FISH DUMPLINGS IN CHICKPEA SAUCE

Sturgeon makes only occasional appearances in the kitchen accounts of San Diego, the Zaragoza friary associated with Altamiras so he may have been thinking of Andalusian friary cooks when he gave various recipes for it. Catches in Aragon’s River Ebro, mainly in December, were hardly surprising few and far between perhaps as fiesta food, hardly surprisingly since damming of the Río Ebro had begun close to the coast in the 11th century and sturgeon could no longer reach spawning grounds upstream. They still swam in the estuary where they were sold at Tortosa market, and abounded in the Río Guadalquivir.

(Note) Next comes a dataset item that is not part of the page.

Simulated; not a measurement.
{"formula": "BaNbSbO6", "space_group": "P-31c", "property": "self-trapping of a carrier as a small polaron", "of": {"carrier": "electron"}, "method": {"name": "r²SCAN supercell at one k-point, searched from several distortions in PBEsol, with the carrier's self-interaction avoided by taking its energy from an orbital of the distorted, neutral cell and its forces from a run with a twentieth of it, and corrected for the cell's size", "program": "VASP 6.6.1, with our DFT code for the permittivities, and pydefect 0.10.1 for the correction", "known_error": "In 34 cases in oxides and halides, of which only three were free holes, it agreed with measurement on whether a carrier traps itself."}, "notes": ["The supercell has 72 atoms, and its images lie 10.7 Å apart. In that cell, at one mean-value k-point, away from Γ, VASP relaxed two starting distortions with PBEsol, and then with r²SCAN the two lowest that stayed localised. In r²SCAN, at that k-point, the undistorted cell's lowest empty orbital is 65% on Nb, 20% on O and 14% on Sb, counting only what lies within spheres about the atoms, which would miss much of it if it is s-like. The electron's level is the energy of the lowest empty orbital of the distorted, neutral cell.", "The values leave out spin–orbit coupling.", "The remaining notes are on the crystal's structure and ground state.", "In a wide-gap oxide of Ti, V, Nb, Ta, Mo or W, the gap in r²SCAN is typically 0 to 15% below the measured edge of absorption, by our tests."], "caution": "Some of these results are doubtful; see the notes after them.", "values": {"trapping_energy_eV": null}, "structure": {"cell": {"a": 5.368, "c": 11.401}, "sites": [["Ba", "2b", 0, 0, 0], ["Nb", "2c", "1/3", "2/3", 0.25], ["Sb", "2d", "2/3", "1/3", 0.25], ["O", "12i", 0.0012, 0.393, 0.6523]], "relaxed_in": "r²SCAN", "starting_structure": "a calculated one from the Alexandria database"}, "ground_state": {"method": "r²SCAN", "program": "our DFT code", "energy_above_hull_meV_per_atom": 47, "magnetic_order": "none"}, "notes_on_the_results": {"notes": ["The numbers below aren't settled, and the electron may not be trapped at all, since it is spread over many atoms, and bound only by the correction for the cell's size.", "The electron traps itself, and gains 0.21 eV over a free one at the conduction-band bottom. Its level lies 0.92 eV below that edge, and the distortion costs 0.71 eV of that. But here the electron lies on a row of Nb atoms, 5.37 Å apart, that runs right through the supercell and its images, though the correction for the cell's size takes it for a point charge. So its shape and its level's depth can't be trusted, and its gain is probably too large. In Ca₃SrO₄, the one oxide whose holes we tested for this, in PBEsol, larger cells lowered the gain by up to 0.1 eV.", "21% of its orbital is on one Nb, with 35% in all on two more Nb and 12% on one Sb, up to 5.4 Å away. The first Nb's 6 bonds to O, of 2.01 Å, change by between −0.02 and +0.02 Å.", "These energies already include pydefect's correction for the cell's small size, mostly for the ions' polarisation beyond it. It lowers the electron's energy by 0.37 eV and deepens its level by 0.77 eV, but those parts depend on the supercell, and only the totals belong to the crystal. The correction uses a high-frequency permittivity of 3.1 to 4.0 by axis, and a static permittivity of 12.2 to 15.5 by axis.", "The other starting structure left the electron on a single Nb (one with 6 O neighbours), 0.02 eV higher (too little to tell which is truly lower).", "Hopping barrier: not settled, since at a hop's midpoint the carrier spreads too far for this cell to show whether it is still bound."]}, "run_times": {"this_property": ["Our DFT code, r²SCAN single point (18 atoms, 48 k-points): 11 s on 4 vCPUs (AMD EPYC).", "Our DFT code, r²SCAN DFPT Γ-point phonons, permittivity and Born charges with their ground state (18 atoms, 48 k-points, further k-points of its own for the field's response): 33 s on 16 vCPUs (AMD EPYC).", "pydefect, finite-size charge corrections, 6 runs: 2 to 3 s each on 4 vCPUs, summing to 13 s."]}}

Among Altamiras’s various dishes he offered grilled, poached or roasted hunks of sturgeon, sweet fishcakes and these little fishballs – almondiguillas – in chickpea broth. They are more like dumplings than the fishballs we know from oriental cuisines, soft and spongy when freshly made, as here, with organic salmon chopped by hand and a mild chickpea and fish stock . Altamiras suggests adding “a little chopped greenery” to the dumplings and I like to use fennel, with pinches of cinnamon and cloves added to the broth. Diego Gallegos, chef at Sollo and a specialist in river fish cookery, came up with a wonderful reworked version of this recipe for the book: he makes larger fishballs rolled in a velvety pimentón coating, baked briefly and then simmered and served in a brandied chicken broth.